From the first line to the last, restate the data word for word.

### [Data extract]
# # # # #

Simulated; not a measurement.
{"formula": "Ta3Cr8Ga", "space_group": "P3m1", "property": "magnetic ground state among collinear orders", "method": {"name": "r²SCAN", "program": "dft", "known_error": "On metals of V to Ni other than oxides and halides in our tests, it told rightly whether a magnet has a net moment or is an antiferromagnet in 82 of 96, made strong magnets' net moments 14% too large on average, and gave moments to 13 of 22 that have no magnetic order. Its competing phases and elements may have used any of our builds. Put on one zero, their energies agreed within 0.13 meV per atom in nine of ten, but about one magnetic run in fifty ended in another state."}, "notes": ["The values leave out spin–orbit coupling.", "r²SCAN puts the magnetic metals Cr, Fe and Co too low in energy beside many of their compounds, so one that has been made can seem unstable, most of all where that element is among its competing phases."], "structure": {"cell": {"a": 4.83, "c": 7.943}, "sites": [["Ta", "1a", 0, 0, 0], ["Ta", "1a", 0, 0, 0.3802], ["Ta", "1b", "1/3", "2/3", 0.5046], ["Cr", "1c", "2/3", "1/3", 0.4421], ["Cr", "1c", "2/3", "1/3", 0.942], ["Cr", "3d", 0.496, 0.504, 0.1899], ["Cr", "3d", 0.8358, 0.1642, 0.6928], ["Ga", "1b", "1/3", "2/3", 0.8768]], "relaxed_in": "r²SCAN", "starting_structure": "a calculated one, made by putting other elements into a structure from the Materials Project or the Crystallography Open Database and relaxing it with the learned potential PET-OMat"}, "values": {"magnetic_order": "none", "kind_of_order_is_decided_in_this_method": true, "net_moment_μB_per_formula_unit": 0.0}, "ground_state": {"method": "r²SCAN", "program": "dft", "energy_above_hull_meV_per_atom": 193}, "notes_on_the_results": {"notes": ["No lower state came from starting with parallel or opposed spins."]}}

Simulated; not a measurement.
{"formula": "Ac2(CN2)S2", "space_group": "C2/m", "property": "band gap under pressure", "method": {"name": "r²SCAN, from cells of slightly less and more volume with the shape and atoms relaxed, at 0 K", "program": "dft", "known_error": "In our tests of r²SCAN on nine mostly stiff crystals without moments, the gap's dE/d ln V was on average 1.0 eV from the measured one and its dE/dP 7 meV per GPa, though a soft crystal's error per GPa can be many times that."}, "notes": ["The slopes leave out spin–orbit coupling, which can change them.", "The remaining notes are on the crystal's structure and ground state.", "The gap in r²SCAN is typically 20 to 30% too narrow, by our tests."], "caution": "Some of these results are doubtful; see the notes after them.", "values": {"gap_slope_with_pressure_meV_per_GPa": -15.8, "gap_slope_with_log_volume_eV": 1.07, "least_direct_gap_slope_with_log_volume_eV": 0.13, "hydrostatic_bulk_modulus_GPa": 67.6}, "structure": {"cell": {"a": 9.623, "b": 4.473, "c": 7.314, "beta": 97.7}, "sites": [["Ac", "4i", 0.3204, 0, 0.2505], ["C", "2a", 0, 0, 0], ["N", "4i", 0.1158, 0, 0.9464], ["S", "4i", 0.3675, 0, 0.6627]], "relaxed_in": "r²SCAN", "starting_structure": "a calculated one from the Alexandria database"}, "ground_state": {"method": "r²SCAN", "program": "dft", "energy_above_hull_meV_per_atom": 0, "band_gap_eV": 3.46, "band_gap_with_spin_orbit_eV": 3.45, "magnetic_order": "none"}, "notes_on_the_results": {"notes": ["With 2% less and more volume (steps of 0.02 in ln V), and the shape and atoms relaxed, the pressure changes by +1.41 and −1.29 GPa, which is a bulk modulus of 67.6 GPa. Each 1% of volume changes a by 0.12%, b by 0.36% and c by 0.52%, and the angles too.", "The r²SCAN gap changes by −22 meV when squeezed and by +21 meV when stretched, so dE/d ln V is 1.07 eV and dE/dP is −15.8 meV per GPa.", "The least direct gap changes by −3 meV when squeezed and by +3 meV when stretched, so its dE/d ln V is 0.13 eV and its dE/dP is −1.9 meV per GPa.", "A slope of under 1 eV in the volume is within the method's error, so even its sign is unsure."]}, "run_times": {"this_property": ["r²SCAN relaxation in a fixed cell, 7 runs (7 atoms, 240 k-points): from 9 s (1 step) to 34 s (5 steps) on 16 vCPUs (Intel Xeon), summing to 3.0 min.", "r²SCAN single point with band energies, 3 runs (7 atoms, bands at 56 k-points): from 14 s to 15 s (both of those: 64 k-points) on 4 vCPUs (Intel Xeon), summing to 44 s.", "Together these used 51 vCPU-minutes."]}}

# # # # #

### [Reply to the exercise]
Simulated; not a measurement.
{"formula": "Ta3Cr8Ga", "space_group": "P3m1", "property": "magnetic ground state among collinear orders", "method": {"name": "r²SCAN", "program": "dft", "known_error": "On metals of V to Ni other than oxides and halides in our tests, it told rightly whether a magnet has a net moment or is an antiferromagnet in 82 of 96, made strong magnets' net moments 14% too large on average, and gave moments to 13 of 22 that have no magnetic order. Its competing phases and elements may have used any of our builds. Put on one zero, their energies agreed within 0.13 meV per atom in nine of ten, but about one magnetic run in fifty ended in another state."}, "notes": ["The values leave out spin–orbit coupling.", "r²SCAN puts the magnetic metals Cr, Fe and Co too low in energy beside many of their compounds, so one that has been made can seem unstable, most of all where that element is among its competing phases."], "structure": {"cell": {"a": 4.83, "c": 7.943}, "sites": [["Ta", "1a", 0, 0, 0], ["Ta", "1a", 0, 0, 0.3802], ["Ta", "1b", "1/3", "2/3", 0.5046], ["Cr", "1c", "2/3", "1/3", 0.4421], ["Cr", "1c", "2/3", "1/3", 0.942], ["Cr", "3d", 0.496, 0.504, 0.1899], ["Cr", "3d", 0.8358, 0.1642, 0.6928], ["Ga", "1b", "1/3", "2/3", 0.8768]], "relaxed_in": "r²SCAN", "starting_structure": "a calculated one, made by putting other elements into a structure from the Materials Project or the Crystallography Open Database and relaxing it with the learned potential PET-OMat"}, "values": {"magnetic_order": "none", "kind_of_order_is_decided_in_this_method": true, "net_moment_μB_per_formula_unit": 0.0}, "ground_state": {"method": "r²SCAN", "program": "dft", "energy_above_hull_meV_per_atom": 193}, "notes_on_the_results": {"notes": ["No lower state came from starting with parallel or opposed spins."]}}

Simulated; not a measurement.
{"formula": "Ac2(CN2)S2", "space_group": "C2/m", "property": "band gap under pressure", "method": {"name": "r²SCAN, from cells of slightly less and more volume with the shape and atoms relaxed, at 0 K", "program": "dft", "known_error": "In our tests of r²SCAN on nine mostly stiff crystals without moments, the gap's dE/d ln V was on average 1.0 eV from the measured one and its dE/dP 7 meV per GPa, though a soft crystal's error per GPa can be many times that."}, "notes": ["The slopes leave out spin–orbit coupling, which can change them.", "The remaining notes are on the crystal's structure and ground state.", "The gap in r²SCAN is typically 20 to 30% too narrow, by our tests."], "caution": "Some of these results are doubtful; see the notes after them.", "values": {"gap_slope_with_pressure_meV_per_GPa": -15.8, "gap_slope_with_log_volume_eV": 1.07, "least_direct_gap_slope_with_log_volume_eV": 0.13, "hydrostatic_bulk_modulus_GPa": 67.6}, "structure": {"cell": {"a": 9.623, "b": 4.473, "c": 7.314, "beta": 97.7}, "sites": [["Ac", "4i", 0.3204, 0, 0.2505], ["C", "2a", 0, 0, 0], ["N", "4i", 0.1158, 0, 0.9464], ["S", "4i", 0.3675, 0, 0.6627]], "relaxed_in": "r²SCAN", "starting_structure": "a calculated one from the Alexandria database"}, "ground_state": {"method": "r²SCAN", "program": "dft", "energy_above_hull_meV_per_atom": 0, "band_gap_eV": 3.46, "band_gap_with_spin_orbit_eV": 3.45, "magnetic_order": "none"}, "notes_on_the_results": {"notes": ["With 2% less and more volume (steps of 0.02 in ln V), and the shape and atoms relaxed, the pressure changes by +1.41 and −1.29 GPa, which is a bulk modulus of 67.6 GPa. Each 1% of volume changes a by 0.12%, b by 0.36% and c by 0.52%, and the angles too.", "The r²SCAN gap changes by −22 meV when squeezed and by +21 meV when stretched, so dE/d ln V is 1.07 eV and dE/dP is −15.8 meV per GPa.", "The least direct gap changes by −3 meV when squeezed and by +3 meV when stretched, so its dE/d ln V is 0.13 eV and its dE/dP is −1.9 meV per GPa.", "A slope of under 1 eV in the volume is within the method's error, so even its sign is unsure."]}, "run_times": {"this_property": ["r²SCAN relaxation in a fixed cell, 7 runs (7 atoms, 240 k-points): from 9 s (1 step) to 34 s (5 steps) on 16 vCPUs (Intel Xeon), summing to 3.0 min.", "r²SCAN single point with band energies, 3 runs (7 atoms, bands at 56 k-points): from 14 s to 15 s (both of those: 64 k-points) on 4 vCPUs (Intel Xeon), summing to 44 s.", "Together these used 51 vCPU-minutes."]}}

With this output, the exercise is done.